HyperFlex VM with Native VMware Snapshots VM not responding issue
I recently encountered an issue performing a snapshot-based VM backup using Avamar with the nested vCenter VM inside a HyperFlex cluster. This issue occurs when using native VMware snapshot backups and NFSv3 datastores. The issue is more prevalent with nested vCenter on HyperFlex with VMware as HyperFlex presents the storage as NFSv3 datastores to the ESXi hosts.
The Avamar initiated snapshot of the vCenter VM would be successful and Avamar would start it’s backup run. However, as soon as the backup is near completion, Avamar would initiate a snapshot deletion prior to validating if the backup is successful. During the snapshot deletion, the VM will become unresponsive and Avamar would mark the backup as failed. It is also found that the ESXi host which hosts the nested vCenter would also become unresponsive for a few minutes when this happens and recovers automatically. Upon further investigation, it would seem that the snapshot deletion does complete after the VM becomes responsive but the Avamar backup then fails with error “unable to connect to host” as the ESXi host is unresponsive.
After logging a case with VMware support, they referred me to the below VMware KB 2010953 article:
Basically, the bug affects all VM snapshots on NFSv3 datastores and is triggered when the backup appliance and VM are on different ESXi hosts.
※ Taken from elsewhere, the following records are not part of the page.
r2SCAN with HSE06 band edges run on Ag7TaS6 (Pc), Ag vacancy, site 2a at 0.62 0.21 0.8 finished: (0/-1) thermodynamic transition level above the valence band edge = 0.07 eV, (0/-1) thermodynamic transition level below the conduction band edge = 1.62 eV
HSE06 run on monoclinic SnPt2S6 (C2/m, monoclinic), substitutional Sb impurity at the Sn site finished: (+1/0) thermodynamic transition level above the valence band edge = 1.47 eV, (+1/0) thermodynamic transition level below the conduction band edge = 0.46 eV, (0/-1) thermodynamic transition level above the valence band edge = 1.91 eV, (0/-1) thermodynamic transition level below the conduction band edge = 0.01 eV
HSE06 run on m-HfO2, hafnium–oxygen divacancy (v_Hf–v_O) finished: total magnetization for charge state q = -2 = 0 Bohr magnetons, total magnetization for charge state q = -3 = 1 Bohr magnetons
HSE06 run on orthorhombic CuErSrS3(0 1 1) surface (Cmcm, orthorhombic), top layer Cu, then S, from the bulk band edges (remark: 4f levels left out) finished: VBM depth below vacuum = 6.06 eV
r²SCAN run on Y0.375Bi0.625VO4 (I41/amd, tetragonal), random solid solution finished: alloy formation energy relative to the end members = 2.9 meV/atom, symmetric Margules parameter W = 0.074 eV per shared site, calculated density = 5.54 g/cc, volume in excess of the Vegard's law prediction = 0.0 %
r2SCAN with HSE06 band edges run on tetragonal Ti3ZrPb4O12 (I4mm, tetragonal), missing Ti atom, 2a site, fractional coordinates 0, 0, 0.77, growth limit where the defect forms most readily (remark: further charges may be stable) finished: energy of formation for net charge +1 with the electron chemical potential at the VBM = 4.51 eV, energy of formation for net charge 0 with the electron chemical potential at the VBM = 4.65 eV, energy of formation for net charge -1 with the electron chemical potential at the VBM = 5.58 eV, energy of formation for net charge -2 with the electron chemical potential at the VBM = 6.62 eV, energy of formation for net charge -4 with the electron chemical potential at the VBM = 7.09 eV
PBE0 run on sinoite (Si2N2O), Al–vacancy complex (Al_Si–v_O) finished: (+1/-1) thermodynamic transition level above the valence band edge = 2.51 eV
r²SCAN run on monoclinic Zr(C2O4)(OH)2(1 1 0) surface (C2/c, monoclinic), top layer O, then CH, from the bulk band edges finished: VBM depth below vacuum = 6.25 eV
r2SCAN with HSE06 band edges run on trigonal SnBiSbO6 (P-31c, trigonal), missing Sb atom, under the most favorable growth conditions for the defect finished: energy of formation for net charge +3 with the electron chemical potential at the VBM = 7.75 eV, energy of formation for net charge +2 with the electron chemical potential at the VBM = 7.10 eV, energy of formation for net charge 0 with the electron chemical potential at the VBM = 7.86 eV, energy of formation for net charge -1 with the electron chemical potential at the VBM = 8.81 eV, energy of formation for net charge -2 with the electron chemical potential at the VBM = 9.76 eV, energy of formation for net charge -3 with the electron chemical potential at the VBM = 10.92 eV
r2SCAN+rVV10 run on tetragonal Sn2TlBr5(1 0 2) surface (I4/mcm, tetragonal), top layer Sn, then Br finished: isotropic part of the surface stress tensor (positive for tension) = 0.0 N/m
r2SCAN+rVV10 run on Ti2PS10 (P21212) finished: exfoliation energy = 14.7 meV/Å^2, exfoliation energy E_exf = 49 meV/atom, monolayer E_vac − E_VBM = 6.09 eV, electron affinity of an isolated layer = 5.13 eV, monolayer thickness excluding van der Waals radii = 8.24 Å
r²SCAN run on orthorhombic Sc5Ge2Te2(1 1 0) surface (Cmce, orthorhombic), top layer Sc, then Sc and Ge and, on the other side, top layer Sc, then Ge finished: mean surface excess energy per unit area = 1.05 J m-2, azimuthally averaged mean surface stress (tensile > 0) = 0.7 N/m
r²SCAN run on monoclinic AgPdS2O8(1 1 2) surface (C2/m, monoclinic), top layer O, then O, from the bulk band edges finished: VBM depth below vacuum = 7.58 eV
r2SCAN+U run on hexagonal perovskite NiRbCl3(10-10) surface, top layer Rb, then Cl finished: outward displacement of the outermost Rb atoms relative to the slab centre = -0.29 Å
HSE06 run on zinc-blende CdTe (F-43m), As on Te's site next to P on Te's site (remark: a lower state of As_Te–P_Te(+1) may be missing; the host may rearrange around P_Te(+1)) finished: binding energy Eb (As_Te× + P_Te• -> (As_Te–P_Te)•, isolated defects minus complex) = 0.90 eV
CCSD(T) embedded in RPA+ run on SnO2, F migration by the interstitial mechanism, rutile, charge +1 (remark: this method missed its lab check) finished: diffusion barrier along [1 1 0] = 1.84 eV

The workaround according to the VMware KB is to use NFSv4 datastores but this is not available with HyperFlex at the moment.
The workaround for HyperFlex is to create a VM affinity rule to ensure that the nested vCenter and the Avamar backup appliance sits together on the same host.
As part of the troubleshooting of this issue, I did some research on the best practice when performing snapshot-based backup of the nested vCenter on HyperFlex.
Please adhere to the following when configuring Avamar backup of nested vCenter on HyperFlex:
- Create a separate policy for the nested vCenter appliance in HyperFlex.
- Disable VMware “quiesced snapshots” in the backup policy.
- Disable CBT (change block tracking) in the backup policy.